Bowling

April 25, 2004

Flushed with inspiration, I paused in the middle of our second game, my ball suspended in the air, to reveal that bowling is the most dramatic game ever invented.

“It’s just like a Greek tragedy,” I told Simon and Heather who were smiling at me from the bench. “The curtain goes down after each of the three acts as characters on stage are killed by fate — the endless variations that lie in the flick of the wrist.”

They didn’t seem convinced, so I illustrated the idea with great flourish by flicking my third ball down the lane, killing another actor before the curtain fell. The audience in my head clapped ecstatically when the drama ended and the pins were cleared off for the next performance.

More insights followed. For instance, I realized that you need a mantra to play well.

“Empty your mind of everything except a single, painfully important thing,” I said. “And boil that idea down to a single word that can be groaned as you hurl the ball.”

Words starting with M like “metadramatic” and “mayhem” worked well for me, as did the word “pussy” — I groaned it rather loudly before getting a strike. But the words “Katie West” worked the best — they made my aim deadly, beautiful. Katie fed me bones the last time we came bowling (I was wearing my collar), and that’s why her name worked like an incantation. I used her magic to win the game.

After we exhausted the magic, the three of us went for coffee. Heather is flying over an ocean this Wednesday so we wanted to say goodbye. But instead we discussed how to interface with machines by fucking (forget typing) — that’s my newest ambition. We need machines that orgasm convincingly while caressing the user with their digits. They accused me of filling everything with sexual agony.

Why does everyone resist my most penetrating ideas?

Posted by Tudor at 10:30 PM in Friends & Lovers | TrackBack

Comments

There was a device called “FUCK-YOU/FUCK-ME” a little while ago that seemed to attempt to fit your bill.

Posted by: Trevor on April 26, 2004 at 07:25 AM

I was thinking, specifically, of the typewriters in Naked Lunch and the way they release two kinds of intoxicating liquids if they like what you write. I want fucking to be the primary way of conveying information to the machine.
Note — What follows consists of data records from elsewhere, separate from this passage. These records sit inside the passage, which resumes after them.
Relaxed structures: W3MoS6Se2

In W3MoS6Se2, one Se atom in 4 was replaced by Cl or Te. All runs used one cell of 24 atoms, in which the atoms and the lattice relaxed.

W3MoS6Se2 (Imm2), relaxed in r2SCAN+D3(BJ):
{"group": "Imm2", "cell": {"a": 3.2, "b": 25.238, "c": 5.536}, "sites": [["Mo", "2a", 0, 0, 0.3321], ["S", "4d", 0, 0.0612, 0.6671], ["S", "4d", 0, 0.1894, 0.3334], ["S", "4d", 0, 0.4386, 0.6666], ["Se", "4d", 0, 0.3181, 0.3329], ["W", "2b", 0, 0.5, 0.335], ["W", "4d", 0, 0.25, 0.6665]]}

W3MoS6Se2 (Imm2), relaxed in rVV10:
{"group": "Imm2", "cell": {"a": 3.249, "b": 25.404, "c": 5.619}, "sites": [["Mo", "2b", 0, 0.5, 0.6683], ["S", "4d", 0, 0.0619, 0.3335], ["S", "4d", 0, 0.3111, 0.6663], ["S", "4d", 0, 0.4383, 0.3332], ["Se", "4d", 0, 0.1809, 0.667], ["W", "2a", 0, 0, 0.6651], ["W", "4d", 0, 0.25, 0.3333]]}

W3MoS6Se2 (Imm2), relaxed in r2SCAN+rVV10:
{"group": "Imm2", "cell": {"a": 3.203, "b": 25.4, "c": 5.542}, "sites": [["Mo", "2b", 0, 0.5, 0.6679], ["S", "4d", 0, 0.0611, 0.3335], ["S", "4d", 0, 0.3102, 0.6666], ["S", "4d", 0, 0.4391, 0.3328], ["Se", "4d", 0, 0.1822, 0.6672], ["W", "2a", 0, 0, 0.665], ["W", "4d", 0, 0.25, 0.3335]]}

Cl substituting for Se in W3MoS6Se2 (Imm2), 1 in 4, relaxed in r2SCAN+D3(BJ):
24
Lattice="3.189 -0.004 -5.5127 3.1884 0.0044 5.5124 1.5933 -12.5416 2.7468" pbc="T T T"
W 3.205 -6.282 -1.845
S 3.189 -1.548 -1.838
W 4.782 -12.53 -0.92
Se 4.782 -8.033 -0.919
S 4.783 -4.742 -0.942
S 4.782 -10.973 0.907
W 1.594 -6.284 0.926
W 4.784 -6.285 0.905
S 1.594 -1.535 0.921
S 4.784 -1.534 0.921
Mo 3.188 -12.53 1.819
Mo 6.377 -12.529 1.819
S 3.194 -7.824 1.833
S 6.373 -7.825 1.834
Se 3.179 -4.556 1.837
Se 6.387 -4.553 1.837
S 3.189 -10.978 3.667
S 6.374 -10.977 3.666
W 3.172 -6.281 3.668
S 3.189 -1.542 3.675
W 4.782 -12.528 4.591
Cl 4.777 -7.977 4.597
S 4.782 -4.758 4.586
S 4.782 -10.966 6.416

Cl substituting for Se in W3MoS6Se2 (Imm2), 1 in 4, relaxed in rVV10:
24
Lattice="3.2364 -0.0039 -5.5933 3.2354 0.0046 5.5927 1.6165 -12.6469 2.7868" pbc="T T T"
W 3.247 -6.333 -1.871
S 3.236 -1.572 -1.865
S 4.854 -4.772 -0.957
W 4.853 -12.636 -0.933
Se 4.852 -8.12 -0.934
S 4.853 -11.055 0.92
W 1.618 -6.336 0.939
W 4.855 -6.337 0.919
S 1.617 -1.558 0.934
S 4.854 -1.557 0.934
Mo 3.234 -12.636 1.844
Mo 6.471 -12.635 1.844
S 3.241 -7.9 1.861
S 6.467 -7.9 1.862
Se 3.226 -4.571 1.864
Se 6.482 -4.568 1.863
S 3.236 -11.06 3.719
S 6.468 -11.059 3.719
W 3.223 -6.332 3.722
S 3.236 -1.566 3.728
W 4.852 -12.633 4.659
Cl 4.846 -8.073 4.667
S 4.852 -4.786 4.655
S 4.852 -11.048 6.509

Cl substituting for Se in W3MoS6Se2 (Imm2), 1 in 4, relaxed in r2SCAN+rVV10:
24
Lattice="3.1917 -0.0038 -5.5176 3.1913 0.0043 5.5174 1.5946 -12.6208 2.7497" pbc="T T T"
W 3.209 -6.323 -1.847
S 3.192 -1.549 -1.84
W 4.786 -12.608 -0.92
Se 4.786 -8.076 -0.919
S 4.787 -4.78 -0.942
S 4.786 -11.05 0.908
W 1.596 -6.324 0.929
W 4.788 -6.326 0.906
S 1.595 -1.536 0.922
S 4.788 -1.536 0.922
Mo 3.19 -12.608 1.821
Mo 6.382 -12.607 1.821
S 3.196 -7.867 1.835
S 6.378 -7.868 1.836
Se 3.182 -4.594 1.839
Se 6.392 -4.592 1.839
S 3.192 -11.054 3.671
S 6.38 -11.053 3.671
W 3.173 -6.322 3.671
S 3.192 -1.544 3.678
W 4.786 -12.606 4.596
Cl 4.782 -8.017 4.601
S 4.786 -4.799 4.591
S 4.786 -11.043 6.422

Te substituting for Se in W3MoS6Se2 (Imm2), 1 in 4, relaxed in r2SCAN+D3(BJ):
24
Lattice="3.2131 0.0008 -5.5534 3.2131 -0.0008 5.5534 1.6066 -12.783 2.7786" pbc="T T T"
W 3.213 -0.04 -3.691
W 3.225 -6.331 -1.858
S 3.213 -1.586 -1.851
Se 4.819 -8.054 -0.927
S 4.82 -4.805 -0.919
Mo 1.608 -0.039 -0.933
Mo 4.819 -0.039 -0.933
S 4.82 -11.27 0.926
W 1.606 -6.331 0.938
W 4.819 -6.335 0.925
S 1.608 -1.579 0.929
S 4.819 -1.578 0.929
Se 3.218 -4.613 1.846
Se 6.421 -4.612 1.846
S 3.213 -7.857 1.852
S 6.426 -7.857 1.852
W 3.213 -0.035 1.86
S 3.208 -11.282 3.706
S 6.432 -11.282 3.706
W 3.201 -6.332 3.695
S 3.213 -1.585 3.701
Te 4.82 -8.282 4.626
S 4.819 -4.832 4.628
S 4.82 -11.277 6.486

Te substituting for Se in W3MoS6Se2 (Imm2), 1 in 4, relaxed in rVV10:
24
Lattice="3.2613 0.0002 -5.6351 3.2613 -0.0002 5.6351 1.6308 -12.8775 2.8181" pbc="T T T"
W 3.261 -0.041 -3.747
W 3.273 -6.377 -1.884
S 3.261 -1.611 -1.879
Se 4.892 -8.137 -0.94
S 4.892 -4.828 -0.932
Mo 1.632 -0.04 -0.949
Mo 4.891 -0.04 -0.949
S 4.892 -11.342 0.937
W 4.892 -6.382 0.94
S 1.632 -1.602 0.941
S 4.891 -1.602 0.941
W 1.631 -6.377 0.952
S 3.261 -7.925 1.881
S 6.523 -7.925 1.881
Se 3.266 -4.622 1.874
Se 6.518 -4.622 1.874
W 3.261 -0.036 1.887
S 3.255 -11.355 3.756
S 6.529 -11.355 3.756
W 3.25 -6.377 3.751
S 3.261 -1.609 3.754
Te 4.892 -8.367 4.695
S 4.892 -4.853 4.697
S 4.892 -11.349 6.579

Te substituting for Se in W3MoS6Se2 (Imm2), 1 in 4, relaxed in r2SCAN+rVV10:
24
Lattice="3.2157 0.0009 -5.5581 3.2157 -0.001 5.5581 1.6079 -12.8763 2.7812" pbc="T T T"
W 3.216 -0.041 -3.694
W 3.227 -6.377 -1.86
S 3.216 -1.59 -1.853
Se 4.823 -8.101 -0.928
S 4.824 -4.849 -0.92
Mo 1.609 -0.04 -0.933
Mo 4.823 -0.04 -0.933
S 4.824 -11.363 0.927
W 1.608 -6.377 0.939
W 4.824 -6.38 0.926
S 1.609 -1.582 0.931
S 4.822 -1.582 0.931
Se 3.22 -4.656 1.848
Se 6.427 -4.656 1.848
S 3.216 -7.903 1.854
S 6.431 -7.903 1.854
W 3.216 -0.036 1.862
S 3.211 -11.374 3.71
S 6.437 -11.374 3.71
W 3.204 -6.378 3.698
S 3.216 -1.589 3.704
Te 4.824 -8.331 4.63
S 4.824 -4.876 4.632
S 4.824 -11.369 6.492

The focus is not so much on the fucking as it is on inputing data.

Posted by: Tudor on April 26, 2004 at 09:17 AM

Your site has 37 errors, mine has 40. I beat you!

http://validator.w3.org/check?uri=http%3A%2F%2Fblog.stonyrubbish.com%2F

Posted by: Corwin on April 26, 2004 at 08:26 PM

Hahaha — good for you! Yes, my blog does not validate, though my vanity site certainly does :). Once I get around to redesigning the blog this summer I’ll make sure it validates, just to make you happy.

Posted by: Tudor on April 26, 2004 at 09:32 PM

the wlu.ca page takes the cake though. sloppy bastards.